In this particular project, the decision of charging or consuming energy of the batteries will be taken by an external control system designed based on parameters as DOD, cost of energy, consumption… The MM controls the flow of energy to have these data always monitored within the limits fit by the battery manufacturer not to be exceeded.

By controlling the active and reactive power Microgrid Manager MM60 may have the following functions:

Storage of surpluses of renewable energy
Reduction peaks power (peak shaving)
Reducing energy consumption of the grid at peak hours
Compensation of reactive power (power factor)
Balanced consumption phase

Operation and supervision of the equipment is done remotely from MODBUS / TCP over Ethernet. Also it has an LCD display on the front that allows a basic monitoring of the equipment status.

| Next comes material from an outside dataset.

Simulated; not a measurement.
{"formula": "C24H26Cl14N4Si", "space_group": "C2/m", "property": "spin–orbit splittings at the band edges", "method": {"name": "r²SCAN with spin–orbit coupling", "program": "dft", "known_error": "In our tests on 11 semiconductors with no atom heavier than tellurium, r²SCAN's split-off energies were typically 5% under the measured ones (in Carrier and Wei, arXiv:cond-mat/0403409), while its gaps are usually too narrow, and its spin splittings have had only one test against measurement (Sakano et al., arXiv:1205.3005)."}, "notes": ["The bands, and so the gap, were made self-consistent with spin–orbit coupling, with no atom moved.", "The crystal has an inversion, which with time reversal keeps every level twofold, so no band's spins are split.", "Coordinates of k are in the reciprocal axes of the conventional cell.", "The remaining notes are on the crystal's structure and ground state.", "In a crystal of molecules, the gap in r²SCAN+rVV10 was typically 35 to 45% narrower than by G₀W₀ in our tests."], "structure": {"cell": {"a": 10.425, "b": 14.852, "c": 12.056, "beta": 100.97}, "sites": [["N", "4g", 0, 0.1326, 0], ["N", "4i", 0.1321, 0, 0.1411], ["H", "4g", 0, 0.3917, 0], ["H", "4i", -0.0102, 0, 0.2391], ["H", "4i", 0.1047, 0, 0.9331], ["H", "4i", 0.151, 0, 0.4219], ["H", "4i", 0.2843, 0, 0.0527], ["H", "4i", 0.3889, 0, 0.4154], ["H", "4i", 0.4574, 0, 0.2263], ["H", "8j", 0.15, 0.3051, 0.8997], ["H", "8j", 0.1461, 0.1372, 0.906], ["H", "8j", 0.1878, 0.3813, 0.2554], ["Si", "2a", 0, 0, 0], ["C", "4g", 0, 0.3188, 0], ["C", "4i", 0.0944, 0, 0.2417], ["C", "4i", 0.1843, 0, 0.3421], ["C", "4i", 0.2602, 0, 0.1367], ["C", "4i", 0.3166, 0, 0.338], ["C", "4i", 0.3553, 0, 0.234], ["C", "8j", 0.082, 0.1781, 0.9467], ["C", "8j", 0.0838, 0.2711, 0.9448], ["C", "8j", 0.2203, 0.3338, 0.3244], ["Cl", "4i", 0.3373, 0, 0.859], ["Cl", "8j", 0.1129, 0.1437, 0.6207], ["Cl", "8j", 0.124, 0.3504, 0.4289], ["Cl", "8j", 0.2009, 0.2221, 0.2715]], "relaxed_in": "r²SCAN+rVV10", "starting_structure": "a measured one from the Crystallography Open Database"}, "values": {"r²SCAN_gap_without_the_coupling_eV": 2.93, "r²SCAN_gap_with_the_coupling_eV": 2.92, "valence_top_at": "zone-boundary point k = (0.5, 0.5, −0.5)", "conduction_bottom_at": "zone-boundary point k = (0.5, 0.5, 0)", "valence_spin_splitting_meV": 0, "valence_spin_splitting_coefficient_α_eV_Å": 0, "conduction_spin_splitting_meV": 0, "conduction_spin_splitting_coefficient_α_eV_Å": 0}, "ground_state": {"method": "r²SCAN+rVV10", "program": "dft", "energy_above_hull_meV_per_atom": 312, "magnetic_order": "none"}, "notes_on_the_results": {"notes": ["Without the coupling, neither edge is a threefold level that lies clear of the other bands, so no split-off energy is given."]}, "run_times": {"this_property": ["r²SCAN single point, 2 runs (69 atoms): 9 s (12 k-points) and 36 s (45 k-points) on 16 vCPUs (Intel Xeon).", "r²SCAN single point with band energies, 2 runs (69 atoms, 12 k-points): 37 s (bands at 31 k-points) and 73 s (bands at 58 k-points) on 16 vCPUs (Intel Xeon).", "r²SCAN+SOC single point with band energies (69 atoms, 12 k-points, with a search for the band edges over many further k-points): 77 s on 16 vCPUs (Intel Xeon).", "Together these used 62 vCPU-minutes."]}}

The equipment can be operated and monitored remotely via an Ethernet bus communications. A PC-embedded internally, allows the exchange of information between the internal CAN bus and the external Modbus TCP / IP (Ethernet). Thus, the Microgrid Manager acts as a server Modbus TCP /IP.

Lithium-ion battery

Two Saft Intensium Mini E Li-ion battery, with a capacity of 50 kW power and 200 kWh energy manufactured by SAFT, are connected to the local grid throw a power converter manufactured by CINERGIA.

Li-ion battery is charged by the energy generated by the PV facility. However, the power electronic equipment, an MM60 Microgrid Manager rated at 60 kVA / 54 kW, offers the flexibility for the batteries to also be charged from the electrical grid.

By controlling the active and reactive power, the MM60 Microgrid Manager enables EXKAL’s ESS to offer the following functions:

Storage of surplus solar energy
Reduction in peak power loads (peak shaving)
Reducing energy consumption from the grid at peak hours
Balanced consumption
Originally, the ESS was targeted at a peak shaving approach according to a pre-calculated threshold in order to reduce EXKAL’s demand charge.

Subsequently, the consumption of the factory was decreased due to restructuring and the strategy was refocused on reducing the energy demanded from the grid.

In September 2018, a new strategy is charged, based on a new input, the charge of the batteries from the grid during the cheapest periods of energy during the day and using this energy during the most expensive periods.